A day after police say Philip Gilberti shot and killed a woman in downtown Kensington and then was found dead inside a Rockville home, more people are coming forward to describe what they say is his troubled past.
Gilberti, 51, was wanted in connection with the Tuesday morning shooting death of Heather Lynn McGuire when he was found dead of what police say was a self-inflicted gunshot wound several hours later.
A Montgomery County Police source tells ABC7 that McGuire, who authorities say was Gilberti's estranged wife, tried to get out of the car during an argument, at which point police believe Gilberti shot her in the back of the head.
McGuire, 36, was a mother of six children.
Arrested for violating protective order
On Wednesday, several people who knew Gilberti said that his reputation for violence goes way back. Gilberti, a former professional boxer, was arrested in 1992 for robbery; in 1993 for theft and reckless endangerment; in 1994 for battery, in 1995 for stalking.
In 1996, he was charged with attempted murder in Nevada, pleaded to a lesser charge and served 10 years in prison.
More recently, though, court documents show that Gilberti was arrested last weekend for stalking and violating a protective order. McGuire had previously left handwritten notes detailing her terror, including a series of death threats, but Gilberti was released from jail without bond pending a hearing that was supposed to occur Tuesday.
That hearing never happened.
Gilberti's intimidation was widespread
"We were all pretty much in fear of him," Tony Rosakis, one of Gilberti's high school boxing friends, said. It was at Rosakis' Rockville home where police eventually found Gilberti dead after the day-long manhunt.

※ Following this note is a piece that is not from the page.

relaxed": 0.39}, "level_(+1/−1)_between_the_lowest_forms,_with_H⁻_alone_at_−1,_from_the_conduction_edge_eV": {"r²SCAN": 0.74, "HSE06": 0.54, "DD-PBE0": 0.11, "HISS": 0.31, "HSE06, relaxed": 0.53}, "that_level_with_the_lower_of_H⁻_and_a_hydroxyl_beside_two_trapped_electrons_eV": {"r²SCAN": 0.63, "HSE06": 0.43, "DD-PBE0": 0.03, "HISS": 0.26, "HSE06, relaxed": 0.41}, "methods_agree_on_that_one's_sign": true, "diffusivity": {"100 °C": {"log10_of_D_in_cm²/s": {"r²SCAN": -13.4, "HSE06": -14.5, "DD-PBE0": -15.1, "HISS": -17.0, "HSE06, relaxed": -14.6}, "range_in_decades": 3.6, "log10_of_D_at_the_edge": {"r²SCAN": -13.4, "HSE06": -14.5, "DD-PBE0": -15.2, "HISS": -17.0, "HSE06, relaxed": -14.6}, "proton's_over_deuteron's_in_r²SCAN": 1.7}, "200 °C": {"log10_of_D_in_cm²/s": {"r²SCAN": -10.9, "HSE06": -11.7, "DD-PBE0": -12.1, "HISS": -13.7, "HSE06, relaxed": -11.7}, "range_in_decades": 2.8, "log10_of_D_at_the_edge": {"r²SCAN": -10.9, "HSE06": -11.7, "DD-PBE0": -12.2, "HISS": -13.7, "HSE06, relaxed": -11.7}, "proton's_over_deuteron's_in_r²SCAN": 1.7}, "300 °C": {"log10_of_D_in_cm²/s": {"r²SCAN": -9.4, "HSE06": -10.0, "DD-PBE0": -10.3, "HISS": -11.5, "HSE06, relaxed": -10.0}, "range_in_decades": 2.1, "log10_of_D_at_the_edge": {"r²SCAN": -9.4, "HSE06": -10.0, "DD-PBE0": -10.4, "HISS": -11.5, "HSE06, relaxed": -10.0}, "proton's_over_deuteron's_in_r²SCAN": 1.7}, "400 °C": {"log10_of_D_in_cm²/s": {"r²SCAN": -8.4, "HSE06": -8.8, "DD-PBE0": -9.0, "HISS": -10.0, "HSE06, relaxed": -8.8}, "range_in_decades": 1.7, "log10_of_D_at_the_edge": {"r²SCAN": -8.4, "HSE06": -8.8, "DD-PBE0": -9.1, "HISS": -10.0, "HSE06, relaxed": -8.8}, "proton's_over_deuteron's_in_r²SCAN": 1.6}}, "Arrhenius_fit_of_D": {"activation_energy_eV": {"r²SCAN": 0.83, "HSE06": 0.96, "DD-PBE0": 1.01, "HISS": 1.16, "HSE06, relaxed": 0.96}, "log10_of_D0_in_cm²/s": {"r²SCAN": -2.1, "HSE06": -1.6, "DD-PBE0": -1.4, "HISS": -1.4, "HSE06, relaxed": -1.6}}, "notes": ["The defect was undone at 40 minima of charge +1, and the film gained under 0.05 eV at each."], "run_times": ["rough r²SCAN relaxations of a search, in our DFT code, 46 runs (150 atoms): 31 to 235 s each on 4 vCPUs (AMD EPYC, Intel Xeon).", "rough r²SCAN searches for saddles, from guesses or nudged elastic bands, with their descents, in our DFT code, 322 runs (151 atoms): 63 to 4,726 s each on 4 vCPUs (AMD EPYC, Intel Xeon).", "rough r²SCAN nudged elastic bands with twice the images, and their saddles and descents, in our DFT code (151 atoms): 447 s on 8 vCPUs (AMD EPYC).", "r²SCAN relaxation and single point, in our DFT code, 7 runs (151 atoms): 157 to 598 s each on 8 vCPUs (AMD EPYC, Intel Xeon).", "single points in HSE06, DD-PBE0, HISS, with the search for lower states, in our DFT code, 15 runs (151 atoms): 36 to 58 s each on one H100.", "HSE06 relaxation and single point, in our DFT code, 5 runs (151 atoms): 21 to 29 s each on one H100.", "the whole cell's rough r²SCAN force constants, by finite differences, in our DFT code, 19 runs (151 atoms): 105 to 247 s each on one H100.", "single points in HSE06, DD-PBE0, HISS, with the search for lower states, in our DFT code, 4 runs (151 atoms): 582 to 1,861 s each on 16 vCPUs (AMD EPYC, Intel Xeon).", "HSE06 relaxation and single point, in our DFT code, 2 runs (151 atoms): 344 to 886 s each on 16 vCPUs (AMD EPYC, Intel Xeon).", "r²SCAN saddle search and single point, in our DFT code, 12 runs (151 atoms): 152 to 518 s each on 8 vCPUs (AMD EPYC, Intel Xeon).", "HSE06 saddle search and single point, in our DFT code, 10 runs (151 atoms): 21 to 38 s each on one H100.", "HSE06 saddle search and single point, in our DFT code, 2 runs (151 atoms): 514 to 1,266 s each on 16 vCPUs (AMD EPYC, Intel Xeon).", "the molecule H₂ in each method, in our DFT code (2 atoms): 46 s on one H200."]}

Another high school acquaintance, Tony Kurtz, said he once experienced Gilberti's intimidation first-hand after he said he dated one of his girlfriends.

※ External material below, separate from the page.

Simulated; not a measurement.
{"formula": "Mg2ZrPd3", "space_group": "P4/mmm", "property": "magnetic moments under pressure", "method": {"name": "r²SCAN, from cells of slightly less and more volume with the shape and atoms relaxed, at 0 K", "program": "dft", "known_error": "In our tests of r²SCAN on three strongly magnetic metals, the net moment's fall with pressure was within 12% of the measured one in two of them, but three times too small in YFe₂, and in 29 crystals whose d ln m/d ln V was 1 or more, another meta-GGA found no magnetic order in half, and typically differed by a factor of two in the rest."}, "caution": "Some of these results are doubtful; see the notes after them.", "values": {"log_moment_slope_with_log_volume": null, "hydrostatic_bulk_modulus_GPa": 110}, "structure": {"cell": {"a": 3.077, "c": 10.496}, "sites": [["Mg", "2g", 0, 0, 0.3422], ["Zr", "1a", 0, 0, 0], ["Pd", "1d", 0.5, 0.5, 0.5], ["Pd", "2h", 0.5, 0.5, 0.1823]], "relaxed_in": "r²SCAN", "starting_structure": "a calculated one from the Alexandria database"}, "ground_state": {"method": "r²SCAN", "program": "dft", "energy_above_hull_meV_per_atom": 21, "magnetic_order": "antiferromagnetic", "kind_of_order_is_decided_in_this_method": false}, "notes_on_the_results": {"notes": ["With 2% less and more volume (steps of 0.02 in ln V), and the shape and atoms relaxed, in the same magnetic order, the pressure changes by +2.31 and −2.09 GPa, which is a bulk modulus of 110 GPa. Each 1% of volume changes a by 0.39% and c by 0.21%.", "The integral of the spin density's size, which is 0.07 μB per atom, changes by −6.25% when squeezed and by +3.30% when stretched. Those make no single slope, as where the spin state changes. The squeezed side alone gives a d ln m/d ln V of 3.12 and the stretched side 1.65, and neither counts as a result.", "The remaining notes are on the crystal's structure and ground state.", "The magnetic order is undecided, since the lowest states are too close to rank with confidence. DFT often gives a metal weak moments that the real one lacks, so this one's may not be real."]}, "run_times": {"this_property": ["r²SCAN relaxation in a fixed cell, 7 runs (12 atoms, 512 k-points, spin-polarised): from 14 s (1 step) to 93 s (4 steps) on 16 vCPUs, summing to 4.7 min."]}}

"r²SCAN+rVV10": 323.0, "optB88-vdW": 323.0}, {"member": "Ru(10-15)", "note": "Perhaps lower in rev-vdW-DF2, r²SCAN+rVV10 and optB88-vdW. In the model all sites are alike, and each fragment and top has the best place that was found, so on this face every site can act as the step's edge, and the terraces have no paths of their own. As the precursor lands, a ligand already lets go of much of its hold on the metal, so its binding includes that, and its first barriers aren't those of the whole molecule. Whether a search finds such a form is partly chance, and can make similar precursors' binding differ by over 2 eV. The precursor's carbon has no sink in the model's main runs, so any that stays shuts the face, and limits the growth by assumption. A lack of deposition by the precursor alone, or a window's upper end, is therefore no sign that it's stable. In the other limit, if its carbon can also become graphite with no barrier, which may be too easy, the precursor alone first goes on depositing at 300 °C in rev-vdW-DF2. Only bare C atoms and chains become graphite, so any other fragments can jam the face, and delay that by over 100 K.", "rev-vdW-DF2": 323.0, "r²SCAN+rVV10": 323.0, "optB88-vdW": 323.0, "RPBE": 373.0}], "agreement": {"margin": 25.0, "all methods but RPBE": {"on_each_member's_sign": {"agree": 2, "disagree": 0}, "on_each_pair's_order": {"agree": 0, "disagree": 0, "too_close_to_tell": 1}}, "all methods": {"on_each_member's_sign": {"agree": 2, "disagree": 0}, "on_each_pair's_order": {"agree": 0, "disagree": 0, "too_close_to_tell": 1}}, "r²SCAN+rVV10 against rev-vdW-DF2": {"on_each_member's_sign": {"agree": 2, "disagree": 0}, "on_each_pair's_order": {"agree": 0, "disagree": 0, "too_close_to_tell": 1}, "mean_difference": 0.0, "mean_absolute_difference_as_percent_of_the_mean_size": 0.0, "mean_absolute_difference_in_changes_between_members_as_percent_of_their_mean_size": null}, "optB88-vdW against rev-vdW-DF2": {"on_each_member's_sign": {"agree": 2, "disagree": 0}, "on_each_pair's_order": {"agree": 0, "disagree": 0, "too_close_to_tell": 1}, "mean_difference": 0.0, "mean_absolute_difference_as_percent_of_the_mean_size": 0.0, "mean_absolute_difference_in_changes_between_members_as_percent_of_their_mean_size": null}}}, {"quantity": "the lowest temperature at which the precursor by itself goes on depositing if its carbon can also become graphite with no barrier, in K", "methods_and_checks": ["Our own mean-field simulations of thermal ALD on one face of the film, every 25 °C from 50 to 650 °C, with rate constants from plane-wave DFT: rev-vdW-DF2's structures and vibrations, and each functional's single points. Doses are 10 Pa of the precursor for 2 s and 100 Pa of each co-reactant for 10 s. optB88-vdW is close kin to rev-vdW-DF2, and RPBE has no dispersion, which can give a molecule a false barrier to landing. The model has only the film's own surface and buries free carbon only where a quantity says so, so it can miss the decomposition that ends a real window. It assumes that by-products never return, so that an uphill cycle can run, that a dose of Si or B limits itself, and that just one layer of a compound film can react in a cycle, and mixes freely. It also assumes that H and a co-reactant's own species don't crowd the precursor's, though in DFT's layers they do. Many windows rest on that, so a note gives rev-vdW-DF2's value with shared crowding where it differs. Each cycle has its own list of steps, whose choice can change a carbon-bearing precursor's growth hundreds of times, and decide whether there is any. A full layer can jam, since a step's products need their whole size in it, which can give a false lack of growth. Growth can be very sensitive to those sizes: making one residue 7% smaller cut one cycle's a hundredfold, and giving fragments that differ only in H their own sizes, in place of one, moved some onsets by over 200 K, in several functionals alike. Growth counts as the film's where it's near its composition, the precursor doesn't go on depositing with its residues, and no one foreign solid stays favoured, with over one atom a nm² of its foreign elements on the face, through all the doses (in unlimited growth, the precursor's). One usually is after some dose, so a real film may be impure. All four functionals put every checked deposition from a halide, a carbonyl or RuO4 too far uphill, by about half of its enthalpy's mean size, so a lack of growth, or etching, may be false even where they agree. This model missed our pass mark against published processes (70% of each outcome right, and temperatures within 50 K, better than guessing their median and 75% in order). So did an earlier version, whose cases guided its changes. It ran at its own doses, on flat faces, and is fitted to no case, but wasn't built blind to any. Growth counted, self-limited or not, at any temperature that the paper tried, unless one foreign solid stayed favoured. The figures are rev-vdW-DF2's. Its new cases are too few for a pass. Of 6 processes that grew the metal, it grew it in 3, but all of those are just old cases with one more dose. In 6 that grew an oxide or a nitride, it grew no metal, but nothing else either. For 7 precursors, its temperatures of decomposition were a mean 226 K from the published ones (43% of the absolute temperature; +162 K with its sign), or 123 K (24%; +37 K) if their carbon can become graphite, against 85 K for guessing their median. Many of the published ones are only upper bounds, and one is disputed. On the old cases, which are no test of the changes, it grew the metal in 19 of the 24 that did (RPBE in 4, and rev-vdW-DF2 in 1 if every adsorbate crowds every other), and wrongly in 3 of the 11 that didn't. It was off by 78 K (16%; +58 K) in 18 lowest reported temperatures of growth, against 47 K for guessing, and by 267 K (50%; +255 K) in 8 of decomposition, or 126 K (24%; +37 K) with graphite, against 86 K. Temperatures outside 50 to 650 °C count as those ends, and without graphite 9 of the 15 precursors didn't decompose below 650 °C. Most of the processes that grew the metal burn the ligands of Ru, Rh or Ir, and none confirms the model's growth from a chloride, or of a silicide or an aluminide."], "members": [{"member": "Ru(0001)", "note": "No temperature can be given in RPBE. Perhaps lower in rev-vdW-DF2, r²SCAN+rVV10 and optB88-vdW. The precursor's carbon has no sink in the model's main runs, so any that stays shuts the face, and limits the growth by assumption. A lack of deposition by the precursor alone, or a window's upper end, is therefore no sign that it's stable. In the other limit, if its carbon can also become graphite with no barrier, which may be too easy, the precursor alone first goes on depositing at 50 °C in rev-vdW-DF2. Only bare C atoms and chains become graphite, so any other fragments can jam the face, and delay that by over 100 K.", "rev-vdW-DF2": 323.0,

"(He was) tremendously jealous and came after me with a gun," Kurtz said.
George Horman says Gilberti was once married to his daughter, who left Gilberti because of alleged abuse.

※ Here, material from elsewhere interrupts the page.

energies, in HSE06's gap of 2.4 eV, has (+1/0) at 0.76 eV; (0/−1) at 2.38 eV. That puts (+1/0) 1.66 eV and (0/−1) 0.04 eV below HSE06's conduction-band bottom.", "At a charge of 0, with four unpaired electrons and 95% of the atoms' spin on one Fe, it has 4 Se at 2.50 Å, where Zn had 4 Se at 2.45 Å. At a charge of +1, with five unpaired electrons and 86% of the atoms' spin on one Fe, it has 4 Se at 2.43 Å, where Zn had 4 Se at 2.45 Å.", "In DD-RSH-CAM some of the charge is in a band at a charge of +2, so that state is left out.", "The defect's own relaxation in DD-RSH-CAM gained 0.00 eV at +1, 0.01 eV at 0 and 0.01 eV at −1.", "At a charge of +1 the defect can capture an electron from the conduction-band bottom, which frees 2.48 eV. The atoms then move, by 1.8 amu^½ Å in mass-weighted distance, and give 0.30 eV to phonons, so the emission peaks at 2.18 eV. Of that relaxation, 0.10 eV is the correction for the cell's size, mostly for the ions' polarisation beyond it. The motion and its forces are only those within the cell. By the forces that set off that motion, the phonons' mean energy is 27 meV, and so the Huang–Rhys factor is 11. That makes the band 0.21 eV wide at half its height in the cold, and 0.31 eV at 300 K. The two states' parabolas cross 3.9 eV up, which is the classical barrier to capture without light. Any error in DD-RSH-CAM's gap passes into these energies. Stiff modes rule the phonons' mean energy, so the Huang–Rhys factor is a lower bound. This isn't the light of a transition within Fe's own d or f shells, which wasn't calculated. This hybrid's light, as it's calculated here, wasn't checked against measurement.", "Where Fe has a partly filled d or f shell, its levels are less sure, since its starting structures and spins come from semilocal functionals, and a hybrid too can misplace such a shell."]}, "run_times": ["HSE06 single point, with a search for lower states, in our DFT code (54 atoms): 13 s on one H200.", "HSE06 relaxation, with a search for lower states, in our DFT code (54 atoms): 11 s on one H200.", "HSE06 band edges of the host in our DFT code (2 atoms): 9 s on 16 vCPUs (Intel Xeon).", "HSE06 relaxation, with a search for lower states, in our DFT code, 5 runs (54 atoms): 723 to 2,112 s each on 8 vCPUs (Intel Xeon).", "DD-RSH-CAM single point, with a search for lower states, in our DFT code (54 atoms): 21 s on one H200.", "DD-RSH-CAM relaxation, with a search for lower states, in our DFT code (54 atoms): 12 s on one H200.", "DD-RSH-CAM band edges of the host in our DFT code (2 atoms): 11 s on 16 vCPUs (Intel Xeon).", "DD-RSH-CAM relaxation, with a search for lower states, in our DFT code, 5 runs (54 atoms): 1,479 to 4,163 s each on 8 vCPUs (AMD EPYC, Intel Xeon).", "HSE06 single point, with a search for lower states, in our DFT code (54 atoms): 796 s on 8 vCPUs (AMD EPYC).", "DD-RSH-CAM single point, with a search for lower states, in our DFT code (54 atoms): 2,301 s on 8 vCPUs (AMD EPYC).", "HSE06 single point of a reference in our DFT code, 2 runs (1 to 2 atoms): 23 to 43 s each on 8 vCPUs (AMD EPYC).", "r²SCAN single point, with a search for lower states, in our DFT code, 4 runs (54 atoms): 44 to 464 s each on 8 vCPUs (AMD EPYC, Intel Xeon).", "r²SCAN single point of a reference in our DFT code, 2 runs (1 to 2 atoms): 4 to 8 s each on 8 vCPUs (AMD EPYC)."]}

"She was scared to death of him," Horman says. "One day she just come here crying saying I got to get away from him. he's going to kill me. she was just that scared of him. he's just mean."
Friends say that when they returned to the Aspen Hill home, they found the back door kicked in and the woman who lived there gone.
"There was blood all over the sheets pillows in the bedroom and everything was torn up like a brawl and her car was gone," one friend says.